The architecture of a Swin Transformer

  • Self-attention in non-overlapped windows. The windows are arranged to evenly partition the image in a non-overlapping manner. Supposing each window contains $M × M$ patches, the computational complexity of a global MSA module and a window based one on an image of $h\times w$ patches are: \(\begin{align} \Omega(MSA)&=4hwC^2+2(hw)^2C,\\ \Omega(W\text{-}MSA)&=4hwC^2+2M^2hwC \end{align}\) where the former is quadratic to patch number $hw$, and the latter is linear when $M$ is fixed.

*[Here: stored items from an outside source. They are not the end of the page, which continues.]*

Computed values

According to r²SCAN, Y3VB7 [Cmcm] has an Y 4d electron count per atom (filled states) of 2.0, a DOS-weighted average of E − E_F over occupied Y 4d states of -2.80 eV, a V 3d electron count per atom (filled states) of 3.7, a DOS-weighted average of E − E_F over occupied V 3d states of -1.97 eV, a B 2p electron count per atom (filled states) of 2.5 and a DOS-weighted average of E − E_F over occupied B 2p states of -3.39 eV.

According to r²SCAN, CaPd5In7 [Imm2] has an Im ε_inter at ħω = 0.5 eV of 100, an Im ε_inter at ħω = 0.75 eV of 76, an Im ε_inter at ħω = 1 eV of 51, an Im ε_inter at ħω = 1.25 eV of 31, an Im ε_inter at ħω = 1.5 eV of 24 and an Im ε_inter at ħω = 2 eV of 14.

At the r²SCAN level, Zr2Ti [Cmcm] shows a magnetic moment per atom of 0.0 Bohr magnetons per atom.

According to r²SCAN, SrRh6P4 [P-6m2] has a L* value of 76, a CIELAB a* (+ red, − green) of 1, a yellowness (b*) of -3 and a CIELAB chroma of 3.

At the HSE level, Cs2PbCl4 [I4/mmm] shows a calculated min. direct gap of 3.29 eV, a calculated band gap with SOC of 2.36 eV and a calculated minimum vertical band gap in the presence of SOC of 2.36 eV.

According to r²SCAN, ScPd5Ga [P4/mmm] has a mean atomic volume of 16 Å³/atom.

According to r²SCAN, Ta8CN7 [Fm-3m] has a calculated E_gap of 0.0 eV.

At the r²SCAN level, Sc5SiS4 [I4/m] shows a wavelength of the dip in reflectivity of 710 nm and a R_min at the reflectivity dip of 20 %.

According to r²SCAN, Eu2(CN2)Cl2 [C2/m] has a calculated slope of the minimum direct gap vs. ln(V/V_0) of 2.05 eV, a slope of ln(magnetic moment) vs. ln(volume) of 0.00 and a K of 46.4 GPa.

At the r²SCAN level, Sc3Ir2In4 [P-6] shows a DOS at E_F with SOC of 0.40 per eV per atom.

At the r²SCAN level, Ni2Pt9In [P4/mmm] shows a Ni 3d electron count per atom (filled states) of 8.7, a DOS-weighted average of E − E_F over occupied Ni 3d states of -1.93 eV, a Pt 5d electron count per atom (filled states) of 9.0, a DOS-weighted average of E − E_F over occupied Pt 5d states of -3.48 eV, an In 5s electron count per atom (filled states) of 1.1 and a DOS-weighted average of E − E_F over occupied In 5s states of -6.92 eV.

At the r²SCAN level, the 99Ru Mössbauer spectrum of Li3RuO4 [P2/c] shows a Ru Mössbauer shift δ (w.r.t. Ru metal) of 0.06 mm/s, an electric quadrupole interaction parameter eQV_zz for ruthenium of 0.10 mm/s, a ruthenium electric field gradient (V_zz) of 1.35 ×10²¹ V/m² and an EFG asymmetry parameter η at the Ru site of 0.45.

Computed values

amorphous HfO2 with 6.7 F per nm², surface Hf atom (bonded to F and 5 O, and to O of the adsorbate; 3.3 Å below the adsorbate-free surface's top heavy atom) beside reacted acetic acid (split into C2H3O2 (on Hf) and H (on O)), coverage 0.84 per nm² / HSE06 ΔSCF on r2SCAN+rVV10 geometries (remark: its lab check passed, but had no case like this; one small patch, and a learned potential made the glass; the surface is metastable, as it has a lower form; other products may be lower; less sure for a transition metal in a compound) / Hf 4f7/2 core-level shift with respect to the substrate line: 0.31 eV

Calculated properties

At the DFT (r2SCAN) level, Rb2KAu2Cl (P-3m1) shows a volumetric mass density of 5.55 g cm⁻³, an energy relative to competing phases of 46 meV atom⁻¹ and a cohesive energy (E_coh) of 2.67 eV per atom.
According to PBEsol+DMFT at 600 K, tetragonal manganese iron scandium oxide MnFeScO₄ (P4̄m2) (double counting: following, kelvin: 600) has a magnetic-ion PDOS normalized to the total DOS at the poorer DMFT gap edge (0 when the gap is absent or determined by a wide band) of 5 %.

Calculated properties

When SrGa4(103) [I4/mmm]/AlInN2(110) [Pmc21] [wurtzite (10-10)] is calculated with r2SCAN+rVV10 (remark: this method failed a lab check: work of separation), the work of separation is 1.64 J m-2.

When NbSi3 on amorphous ZrO2 is calculated with DFT-r2SCAN (remark: a learned potential made the glass; this method failed a lab check: effective work function on HfO₂), the effective metal work function is 3.90 eV.

We ran DFT-r2SCAN on Y5Pb3 (P63/mcm) and found that its ρ is 7.52 g/cm3, its E_hull (compound itself excluded from the hull) is -73 meV atom⁻¹, its cohesive energy per atom is 4.38 eV/atom and its density of states at the Fermi level is 0.50 per eV per atom.

We ran r2SCAN+rVV10 on MgWO4(110) [P2/c]/BaSnO3(110) [Pm-3m], lattice match 2 and found that its work of separation is 1.31 J m-2, its minimum distance across the interface d_min is 1.92 Å and its interface dipole potential step ΔV is 0.297 eV.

DFT results

We ran HSE06 on cobalt tin antimonide (CoSnSb) (space group No. 216) and found that its density of states within about 0.2 eV of the Fermi level is 0.334 states/eV per atom and its mean Fermi velocity is 5.954 10⁵ m/s.
We ran PBEsol on hafnium gallium carbide (Hf2GaC) (space group No. 166) and found that its formation energy is -0.80 eV/atom.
crystal; theory; remark; log10 of the backward rate constant in s⁻¹ (300 °C, per site at unit coverages)
reaction TaH3Cp2* + H* → TaH3(Cp)* + CpH* on Si-terminated TaSi2(10-12); harmonic transition-state theory on optB88-vdW//rev-vdW-DF2; "the same calculation in rev-vdW-DF2 missed its lab check on barriers; the surface itself rearranges; a lower path, on which other bonds change too, may exist; only an estimate, as no saddle converged; further bonds break past the saddle"; -9.1
*MoHOCl₂ → *MoOCl₂ + *H over Mo(110); harmonic transition-state theory on RPBE//rev-vdW-DF2; only an estimate, as no saddle converged; 9.6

## rhombohedral ZnCd<sub>5</sub>S<sub>5</sub>Se (R3, No. 146), Br-for-S substitution (site 3 of 3), 1-in-10 replacement
rSCAN results
computed largest energy gap near the Fermi level: 1.331 eV
computed occupied-unoccupied gap: 0.000 eV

compound & symmetry & system & functional & result \\
\hline
NbMoRuCo & Pmmm & -1% biaxial strain in the (100) plane & PBEsol & a-axis length 3.743 Å; cell length b 3.818 Å; lattice parameter c 3.879 Å; density 10.45 g/cc; ⟨d$_{NN}$⟩ 2.673 Å; distance from cobalt to the closest atom in its first coordination shell 2.673 Å \\
gold lead tin phosphide (Au$_4$PbSnP$_4$) & Amm2 & - & PBE & a-axis length 11.32 Å; cell length b 3.281 Å; lattice parameter c 11.51 Å; density 9.615 g/cc; ⟨d$_{NN}$⟩ 2.412 Å; distance from tin to the closest atom in its first coordination shell 2.869 Å \\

Simulation summary

- intermetallic Sc2RhPtGa4 (Amm2): DFT-r2SCAN ⟨q_Bader⟩(Sc) 1.61 e, ⟨q_Bader⟩(Rh) -1.37 e, ⟨q_Bader⟩(Pt) -1.71 e, ⟨q_Bader⟩(Ga) -0.04 e
- Zr2CuP (zirconium copper phosphide) (Amm2): DFT-r2SCAN ⟨q_Bader⟩(Zr) 1.39 e, ⟨q_Bader⟩(Cu) -1.10 e, ⟨q_Bader⟩(P) -1.68 e
- zirconium molybdate (P-3m1): r²SCAN+rVV10 ⟨q_Bader⟩(Zr) 2.79 e, ⟨q_Bader⟩(Mo) 2.77 e, ⟨q_Bader⟩(O) -1.04 e
- intermetallic TbCuAl (P-62m): DFT-r2SCAN ⟨q_Bader⟩(Tb) 1.42 e, ⟨q_Bader⟩(Cu) -1.71 e, ⟨q_Bader⟩(Al) 0.29 e
- GdPdSbO6 (P312): DFT-r2SCAN ⟨q_Bader⟩(Gd) 2.29 e, ⟨q_Bader⟩(Pd) 1.53 e, ⟨q_Bader⟩(Sb) 3.04 e, ⟨q_Bader⟩(O) -1.14 e
- Sr3GaN3 (P63/m): DFT-r2SCAN ⟨q_Bader⟩(Sr) 1.44 e, ⟨q_Bader⟩(Ga) 1.09 e, ⟨q_Bader⟩(N) -1.80 e
- NbRu3P2 (niobium ruthenium phosphide) (Pmc21): DFT-r2SCAN ⟨q_Bader⟩(Nb) 1.39 e, ⟨q_Bader⟩(Ru) -0.13 e, ⟨q_Bader⟩(P) -0.50 e
- Rb2Ag2ZrTeS3 (P1): r²SCAN+rVV10 ⟨q_Bader⟩(Rb) 0.82 e, ⟨q_Bader⟩(Ag) 0.22 e, ⟨q_Bader⟩(Zr) 1.90 e, ⟨q_Bader⟩(Te) -0.83 e, ⟨q_Bader⟩(S) -1.05 e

Calculations on marcasite-type FeSe$_2$ in Pnnm, #58 (at p = 8 GPa) with PBEsol yield a computed E$_g$^dir of 0.990 eV.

Simulation summary

PBEsol run on a 6-atom In cluster on hydroxylated α-Al2O3(0001), with 15.3 bridging OH per nm², unreacted with the surface (remark: the same calculation in r2SCAN+rVV10 missed its lab check; the flat form isn't level) finished: energy of the heaped or upright form less the flat-lying form = -0.21 eV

DFT results

DFT (r2SCAN) predicts that YAg2Au4Al (R-3m, no. 166) has a real part of the dielectric function at 633 nm of -14 and an Im(ε) at 633 nm of 19. DFT (r2SCAN) gives BaIrSn2Ge (I4mm, no. 107) a real part of the dielectric function at 633 nm of -0.95 and an Im(ε) at 633 nm of 17. DFT (r2SCAN) predicts that MgHfZnGa (Pmmm, no. 47) has a real part of the dielectric function at 633 nm of 5.0 and an Im(ε) at 633 nm of 17. DFT (r2SCAN) gives MgPt7Ge2 (I4/mmm, no. 139) a real part of the dielectric function at 633 nm of -5.1 and an Im(ε) at 633 nm of 25.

CsTlO₂ (R3̄m)
functional: HSEsol
computed energy gap: 2.03 eV

Sr2CdSi (Amm2)
functional: HSE06
lowest optical phonon frequency at Γ (imaginary shown as negative): 78.30 cm⁻¹

In5AlP6 (R3)
functional: PBE0
mean atomic volume: 24.7 Å^3/atom

anti-ThCr2Si2-type Er2BiO2 (I4/mmm)
functional: PBEsol
remark: doubtful
c: 13.88 Å
measured: c = 13.15 Å (powder)

TiPtCu₄ (F4̄3m)
functional: r2SCAN
theoretical density: 10.88 g/cm3
mean nearest-neighbour distance: 2.511 Å
unit-cell parameter a: 6.721 Å
average distance from the Pt site to its 16 nearest neighbors: 2.817 Å

Al₆WO₁₂ (R3̄)
functional: MACE-MPA-0 (machine-learned potential)
mean atomic volume: 9.3 Å^3/atom

GaB3N3P (R3m)
functional: HSE06
lowest optical phonon frequency at Γ (imaginary shown as negative): 141.2 cm⁻¹

Al5P3Sb2 (Imm2)
functional: r2SCAN
m_e*: 0.34 m₀

ScInY2N4 (C2/m)
functional: HLE17
computed energy gap: 1.34 eV

SrRuNiO6 (P312)
functional: PBEsol+DMFT
maximum dynamically screened moment of a d shell in the paramagnetic state: 1.393 μ_B
largest instantaneous d-shell moment m_inst: 2.073 μ_B

LiSr₂AgO₄ (P4/mmm)
functional: r2SCAN
isotropic average of the lattice thermal conductivity tensor at 300 K: 5.637 W/m-K
lattice thermal conductivity perpendicular to the c axis at 300 K: 5.375 W/m-K
phonon thermal conductivity along the c-axis at 300 K: 6.162 W/m-K
average lattice thermal conductivity of the isotopically pure crystal at 300 K: 5.701 W/m-K

LiO4Cl (I-42m)
functional: r2SCAN
mean atomic volume: 11.5 Å^3/atom
measured: LiO4Cl (Pnma): volume 12.05 Å³/atom (diffraction)

YAu₂Ge₂ (I4/mmm)
functional: r2SCAN
lowest optical phonon frequency at Γ (imaginary shown as negative): 15.70 cm⁻¹

LaAsO₄ (I4₁/a)
functional: PET-OMAD-S (machine-learned potential)
lowest optical phonon frequency at Γ (imaginary shown as negative): 35.31 cm⁻¹

wolframite-type ZnWO₄, +2.4% axial strain in the [001] direction
functional: DD-r²SCANH
computed energy gap: 5.02 eV

CaOsPtSi₂ (I4̄m2)
functional: r2SCAN
DOS near E_F (about ±0.2 eV): 0.281 states/eV per atom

Simulation summary

According to DFT (PBEsol), CuGaSO [No. 160] (remark: doubtful: the gap is so narrow that the bands may be crossed or inverted) has a calculated band gap Eg of 0.05 eV. According to PBEsol+DMFT, RuScNa₂O₆ [No. 225] has a calculated band gap Eg of 0.00 eV. According to HLE17, YKCs₂Br₆ [No. 139] has a calculated band gap Eg of 4.83 eV. At the GAM level, Sn₅SSe₃Te [No. 107] shows a calculated band gap Eg of 0.59 eV. At the hybrid DFT (HSE06) level, Co₂LiIO₆ [No. 146] (biaxially strained by +1.5% in the (10-10) plane, cell otherwise fixed) (remark: doubtful: the k-points may have missed a band edge, or a crossing of bands) shows a calculated band gap Eg of 2.02 eV. According to hybrid DFT (HSE06), Ti₂ZrPb₃O₉ [No. 123] (under 3 GPa) has a calculated band gap Eg of 2.75 eV. At the hybrid DFT (HSE06) level, Be₂Hg₂MgTe₅ [No. 160] shows a calculated band gap Eg of 1.36 eV. At the hybrid DFT (HSE06) level, RbMg2Zn2As3 [P-4m2] shows a calculated band gap Eg of 1.53 eV. At the hybrid DFT (HSE06) level, WTe3 [Cmcm] (on the lattice of NbTe3) shows a calculated band gap Eg of 0.00 eV. At the r²SCAN0 level, CsO2Cl [Cmcm] (-3% biaxial strain in the (100) plane) shows a calculated band gap Eg of 5.30 eV. According to GW (G0W0 from r²SCAN), C8H7NO2 [P21] has a calculated band gap Eg of 4.59 eV. At the hybrid DFT (HSE06) level, CoPt₂Nb [No. 123] shows a calculated band gap Eg of 0.00 eV.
Calculated properties

Formula & Symmetry & System & Functional & Remark & Result \\
\hline
Ge & Fd$\bar{3}$m, #227 & substitutional Se solute on the Ge site at a coherent (111) twin boundary, defect charge 0, its bulk site taken as zero & r2SCAN (VASP) & not checked against measurements & E$_{site}$ at d = 1.2 Å from the fault center (hexagonal layer) -0.099 eV; site energy ΔE in a cubic (ABC) stacking environment, 2.1 Å from the central plane of the planar defect -0.195 eV; site energy ΔE in a cubic (ABC) stacking environment, 4.5 Å from the central plane of the planar defect 0.033 eV; site energy ΔE in a cubic (ABC) stacking environment, 5.3 Å from the central plane of the planar defect 0.015 eV \\
GaAs & F-43m & S on As's site at the coherent twin boundary on (111), a rotation twin, charge +1, relative to its site in the bulk on the polar fault's lower-energy side & r2SCAN (VASP) & not checked against measurements; uncertain by about 0.005 eV from the potential step across the fault & E$_{seg}$ (hexagonal stacking, 1.2 Å from the fault midplane toward the cation face) -0.020 eV; relative energy of the site in a cubic-stacked layer 2.1 Å from the fault centre towards the anion-terminated face -0.005 eV; segregation energy in a cubic-stacked layer 4.5 Å from the fault centre towards the cation face 0.003 eV; relative energy of the site in a cubic-stacked layer 5.3 Å from the fault centre towards the anion-terminated face 0.000 eV \\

DFT results

DFT-LDA run on orthorhombic scandium iron cobalt antimonide ScFeCo2Sb2 in Pmn21, orthorhombic, (010) face, thickness t = 8.2 Å finished: net magnetization = 0.52 μB per atom
DFT (r2SCAN) run on monoclinic hafnium tantalum tin selenide HfTa2SnSe8 in P2/m, monoclinic, neutral tantalum vacancy, 36 atoms/cell finished: density of states within about 0.4 eV of the Fermi energy = 0.188 states/eV per atom
rSCAN run on tetragonal zirconium titanium nitride ZrTi4N5 in I4/m, tetragonal finished: density of states within about 0.4 eV of the Fermi energy = 0.420 states/eV per atom
hybrid DFT (HSE06) run on K2FeCuC6N6 in P-1 finished: calculated electronic gap between occupied and empty levels = 3.370 eV, max. atomic spin moment ms = 0.773 μB
DFT (PBEsol) run on monoclinic barium copper oxide Ba2Cu2O3 in C2/m, monoclinic finished: heat of formation = -1.70 eV atom⁻¹
DD-PBE0 run on tetragonal copper zinc tin sulfide Cu2ZnSnS4 in I-4, tetragonal, substitutional carbon impurity at the sulfur site, substitution level 1/16 (remark: doubtful) finished: total spin magnetic moment of the cell = 0.250 μB, max. atomic spin moment ms = 0.046 μB
hybrid DFT (HSE06) run on orthorhombic Ti3Rh intermetallic in Cmcm, orthorhombic, substitutional tantalum impurity at the titanium site (site 1 of 2), substitution level 1/24 finished: density of states within about 0.4 eV of the Fermi energy = 0.568 states/eV per atom
MACE-MPA-0 (machine-learned potential) run on tetragonal zinc tin selenide Zn2SnSe4 in I-42m, tetragonal, neutral selenium vacancy, 35-atom supercell, elemental reference states finished: E_form = 1.57 eV
mBEEF run on hexagonal Ta2N in P-31m, trigonal, substitutional lead impurity at the tantalum site, substitution level 1/18 finished: density of states within about 0.4 eV of the Fermi energy = 0.373 states/eV per atom
hybrid DFT (HSE06) run on hexagonal LiYbPb intermetallic in P-6m2, hexagonal, (11-20) face, thickness t = 4.8 Å finished: density of states within about 0.2 eV of the Fermi energy = 0.588 states/eV per atom
PET-MAD-S 1.6+D3(BJ) (machine-learned potential) run on monoclinic In2TeS4 in C2/m, monoclinic finished: bulk modulus B0 = 22 GPa
DFT (PBEsol) run on monoclinic MgCu2SiSTe3 in Cm, monoclinic finished: heat of formation = -0.34 eV atom⁻¹
hybrid DFT (HSE06) run on monoclinic indium aluminum antimonide In3Al2Sb5 in Cm, monoclinic, neutral indium antisite on the aluminum site (site 1 of 2), 30-atom supercell, elemental reference states (remark: doubtful: it includes the strain energy of another functional's geometry) finished: E_form = 0.02 eV
TASK run on orthorhombic potassium palladium sulfide K2PdS2 in Cmc21, orthorhombic finished: calculated energy gap = 1.66 eV
DFT (r2SCAN) run on Ta2VC2 in R-3m, (11-20) surface, 4.6 Å film finished: γ_surf = 3.53 J m-2
DFT (PBEsol) run on tetragonal BaCaAsF in P4/nmm, tetragonal, (100) face, thickness t = 9.4 Å finished: VBM depth below vacuum = 2.99 eV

First-principles data

TiAuAl (space group F-43m)
functional: hybrid DFT (HSE06)
calculated smallest direct gap: 1.261 eV

WCuAl2 (space group P4/mmm)
functional: EAM (force field)
remark: doubtful: it relaxed to a cell whose proportions differ from the given one's by over 8%
elastic constant C11: 78.16 GPa
elastic constant C12: 145.2 GPa
elastic constant C13: 98.73 GPa
elastic constant C33: 148.2 GPa
elastic constant C44: 44.61 GPa

W5Cu (space group Cmmm)
functional: DFT (r2SCAN)
formation energy: 0.32 eV per atom

W2B3 (space group Imm2)
functional: hybrid DFT (HSE06)
remark: without LO-TO splitting
highest zone-center phonon: 836 cm⁻¹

DFT results

## ordered AlP₀.₂₅Sb₀.₅As₀.₂₅ (I4̄)
DFT (PBEsol) results
remark: doubtful
direction-averaged optical dielectric constant: 10.74
zero-frequency electronic refractive index (directional average): 3.278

First-principles data

[LDA] HgZn₄S₃Se₂ (Imm2): calculated E_gap = 1.0 eV
[MACE-MPA-0 (machine-learned potential)] CaLa₂GeO₆ (R3̄): bulk elastic modulus = 113 GPa
[PBE0] MgGaSiN₃ (Cc): calculated min. direct gap = 5.824 eV
[PET-OMat-S (machine-learned potential)] TiZr₃Pt₄ (Pmmm) (remark: without LO-TO splitting): highest Γ-point phonon frequency = 238 1/cm
[PBEsol] BaCu₃O₄ (Cmmm), +0.75% strain applied along the [001] axis (remark: doubtful): largest atomic spin magnetic moment = 0.182 μB, strain energy Es = 0.037 meV/atom
[PBEsol] TmMn₂Sn₂ (I4/mmm) (remark: doubtful): electronic DOS in a window of about ±0.2 eV centered on the Fermi energy = 2.606 states/eV per atom
[r2SCAN] TiNbO4 (I-4m2), +2.25% shear strain between [100] and [001]: net spin moment = 0.1 μB/atom
[PBEsol] K3Nb2S11 (C2/c): E_form = -0.9 eV atom⁻¹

Formula, Symmetry, System, Theory, Remark, top zone-centre optical mode [cm-1]
BiLiCs2Cl6, #225, -, PBEsol, without LO-TO splitting, 273
BeSO4 (beryllium sulfate), #82, -, PET-OMAD-S (machine-learned potential), without LO-TO splitting, 1109
LaYO3 (lanthanum yttrium oxide), #156, under 3 GPa, PBEsol, without LO-TO splitting, 502
NbTaHfC3, #107, -, PET-OMAD-S (machine-learned potential), without LO-TO splitting, 649
CoAl (cobalt aluminide), #221, keeping the IrAl lattice, r2SCAN, without LO-TO splitting, 249
BeH2 (beryllium hydride), #136, -, LDA, without LO-TO splitting, 1771
AlB2-type niobium diboride, #191, -, PBEsol, without LO-TO splitting, 810
β-nickel monoaluminide, -, -, PBEsol, without LO-TO splitting, 304
Al2AgTi, #187, -, r2SCAN, without LO-TO splitting, 334
2H-copper scandium oxide, #194, -, PET-OMAD-S (machine-learned potential), without LO-TO splitting, 739
matlockite-type BaFI, -, -, PBEsol, without LO-TO splitting, 245
CdCl2 (cadmium chloride), #166, -, PBE+D3(BJ), without LO-TO splitting, 222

First-principles data

## Mg$_{4}$Ni$_{5}$Bi$_{4}$ in R3m, no. 160
DFT (r2SCAN) results
bulk modulus: 80 GPa

## Zr$_{3}$Rh$_{5}$ in Cmcm, no. 63
DFT (r2SCAN) results
mean interband ε2 from 800 to 2500 nm: 44

## Sr$_{3}$TiNb$_{4}$O$_{15}$ in Pc, no. 7
DFT (r2SCAN) results
electron density of states mass: 1.8 m_e
effective density of conduction states at 300 K: 5.9e+19 per cm³
distance to the next conduction band: 0.00 eV
hole mass: 3.9 m_e
hole density of states mass: 6.6 m_e
effective density of valence states at 300 K: 4.3e+20 per cm³

## Zr$_{4}$NbC$_{4}$ in I4/m, no. 87
DFT (r2SCAN) results
electrons per atom (filled shells, Zr 4d): 2.8
electrons per atom (filled shells, Nb 4d): 3.9
band centre from the Fermi level (filled shells, Nb 4d): -2.62 eV
electrons per atom (filled shells, C 2p): 3.3
band centre from the Fermi level (filled shells, C 2p): -3.08 eV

DFT results

[r2SCAN meta-GGA] Pt2IrNiSi4 [Pm]: mean bond length between the Ir site and its 10 nearest neighbours = 2.607 Å
[r2SCAN meta-GGA] IrCo3Ge4 [C2/m]: mean bond length between the Ir site and its 10 nearest neighbours = 2.550 Å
DFT results

According to the study of a defect (r2SCAN, along one configuration coordinate), P at the S position in Ba<sub>6</sub>CdCu<sub>5</sub>Ge<sub>4</sub>Li<sub>5</sub>S<sub>24</sub>Si<sub>2</sub> (P1) has a Huang-Rhys factor of the defect of 6.5. At the r2SCAN meta-GGA level, Ni<sub>3</sub>Sc<sub>6</sub>Zn<sub>2</sub> (I4/mmm) shows an E<sub>f</sub> of -0.39 eV/atom. At the r2SCAN meta-GGA level, ZrRhSi (Pnma) shows an E<sub>f</sub> of -1.16 eV/atom. According to r2SCAN meta-GGA, Mn5B2As (I4/mcm) has a ΔE vs. competing phases of 79 meV per atom and a N(E<sub>F</sub>) of 0.60 per eV per atom.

Computed values

Sc2Rh4Cu2B in I4/mmm, neutral Sc-on-Rh antisite, 36-atom cell by HISS -> electronic density of states near the Fermi level (within about 0.4 eV) 0.195 states/eV per atom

Simulation summary

According to r2SCAN meta-GGA, MgVRh in #139 has a net magnetic moment μ of 0.00 μ_B/atom. At the r2SCAN meta-GGA level, Mg5Pd6Al in #71 shows a Drude plasma frequency of 6.92 eV, a root-mean-square Fermi velocity of 8.70 ×10⁵ m/s, a resistivity–mean free path product (ρλ) of 9.29 ×10⁻¹⁶ Ω m², a ħω_p,min of 6.56 eV, a maximum Drude plasma frequency of 7.30 eV and a ρλ along the most favorable axis of 8.54 ×10⁻¹⁶ Ω m². According to r2SCAN meta-GGA, Y4Ru2Pt in #166 has an average Bader charge of Y of 1.49 e, an average Bader charge of Ru of -2.10 e and an average Bader charge of Pt of -1.77 e. According to HSE06 hybrid DFT, Rb4KF5 in #87 has a computed smallest valence-to-conduction band separation at the same k-point of 7.75 eV and a bandgap calculated with spin–orbit coupling (SOC) of 7.70 eV.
Simulation summary

tetragonal LiAuPd₆ (space group P4/mmm)
functional: r²SCAN+SOC
average volume per atom: 14.9 A^3/atom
r2SCAN predicts that the point defect Ru_i in baddeleyite-type HfO2 (M_tot = 1 μ_B at q = +1, M_tot = 0 μ_B at q = 0) (remark: the host also self-traps holes; from an extrapolated curve; such barriers missed their lab check, and real ones can be far lower) has a classical barrier for hole capture at charge state 0 (configuration-coordinate diagram) of 1.80 eV.

r2SCAN predicts that the point defect Re_Si in β-Si3N4 in P63/m (total spin moment of 1 μB in the -4 charge state and 2 μB in the -5 charge state, with a metastable structure in the -5 charge state) (remark: one charge is never the lowest (negative U); an unsure charge correction; one charge would lose its carrier to a band; such barriers missed their lab check, and real ones can be far lower) has a ΔEb for electron capture, q = -4 (classical, from potential energy curves along the configuration coordinate) of 0.36 eV and a Marcus electron-capture barrier, q = -4 of 0.35 eV.

DD-r²SCAN predicts that the (H_i–V_Ga) defect complex in Ga1 N1 (M_tot = 2 μ_B at q = 0, M_tot = 1 μ_B at q = -1) (remark: the spin is unsure; from an extrapolated curve; such barriers missed their lab check, and real ones can be far lower) has a ΔEb for electron capture, q = 0 (classical, from potential energy curves along the configuration coordinate) of 0.92 eV.

HSE06 gives Ni on Si's site in diamond cubic Si in Fd-3m (net spin 0 μB at charge 0 and 1 μB at charge -1) (remark: the spin is unsure; the carrier changes its orbital on the way; from an extrapolated curve; such barriers missed their lab check, and real ones can be far lower) a ΔEb for electron capture, q = 0 (classical, from potential energy curves along the configuration coordinate) of 0.22 eV.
Calculated properties

With Boltzmann equation in PBEsol, we obtain for SrZnOTe [P63mc] (temperature: 300) an isotropic average of κ<sub>ph</sub> at T = 300 K from the Peierls-Boltzmann equation at the PBEsol level of 4.17 W/(m·K), a PBEsol Boltzmann-transport lattice thermal conductivity κ<sub>l</sub> along the lowest-κ direction at 300 K of 1.96 W/(m·K), a lattice thermal conductivity anisotropy κ<sub>max</sub>/κ<sub>min</sub> at 300 K (PBEsol, BTE) of 2.69, a mean frequency-normalised phonon broadening at 300 K from Boltzmann transport with the PBEsol functional of 1.66 % and a fraction of lattice thermal conductivity due to wave-like tunneling at 300 K from the Boltzmann transport equation with PBEsol of 1.63 %.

When a full inhibitor layer of benzaldehyde (bound by benzaldehyde → C7H5O* + ½ H2) on bare molybdenum(110) (grafting density 2.0 molecules/nm², 1.54 nm² simulation cell) is calculated with r2SCAN+rVV10, the ⟨d(O–Mo)⟩ for bonds to the surface is 2.14 Å, the ⟨d(C–Mo)⟩ for bonds to the surface is 2.42 Å, the mean charge of a molecule's largest adsorbed fragment from Bader analysis is -1.98 e and the Δμ per cell vs. the uninhibited surface (positive for positive end outward) is 0.79 e Å.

Global self-attention computation is generally unaffordable for large $hw$​, while the window based self-attention is scalable.

  • Shifted window partitioning in successive blocks. To introduce cross-window connections while maintaining the efficient computation of non-overlapping windows, author proposes a shifted window partitioning approach which alternates between two partitioning configurations in consecutive Swin Transformer blocks.shift window

    With the shifted window partitioning approach, consecutive Swin Transformer blocks are computed as \(\begin{align} &\hat z^l=W\text-MSA(LN(z^{l-1}))+z^{l-1},\\ &z^l=MLP(LN(\hat z^l))+\hat z^l,\\ &\hat z^{l+1}=SW\text-MSA(LN(z^{l}))+z^{l},\\ &z^{l+1}=MLP(LN(\hat z^{l+1}))+\hat z^{l+1}, \end{align}\) where $\hat z^l$ and $z^l$ denote the output features of the (S)W-MSA module and the MLP module for block $l$, respectively; W-MSA and SW-MSA denote window based multi-head self-attention using regular and shifted window partitioning configurations, respectively.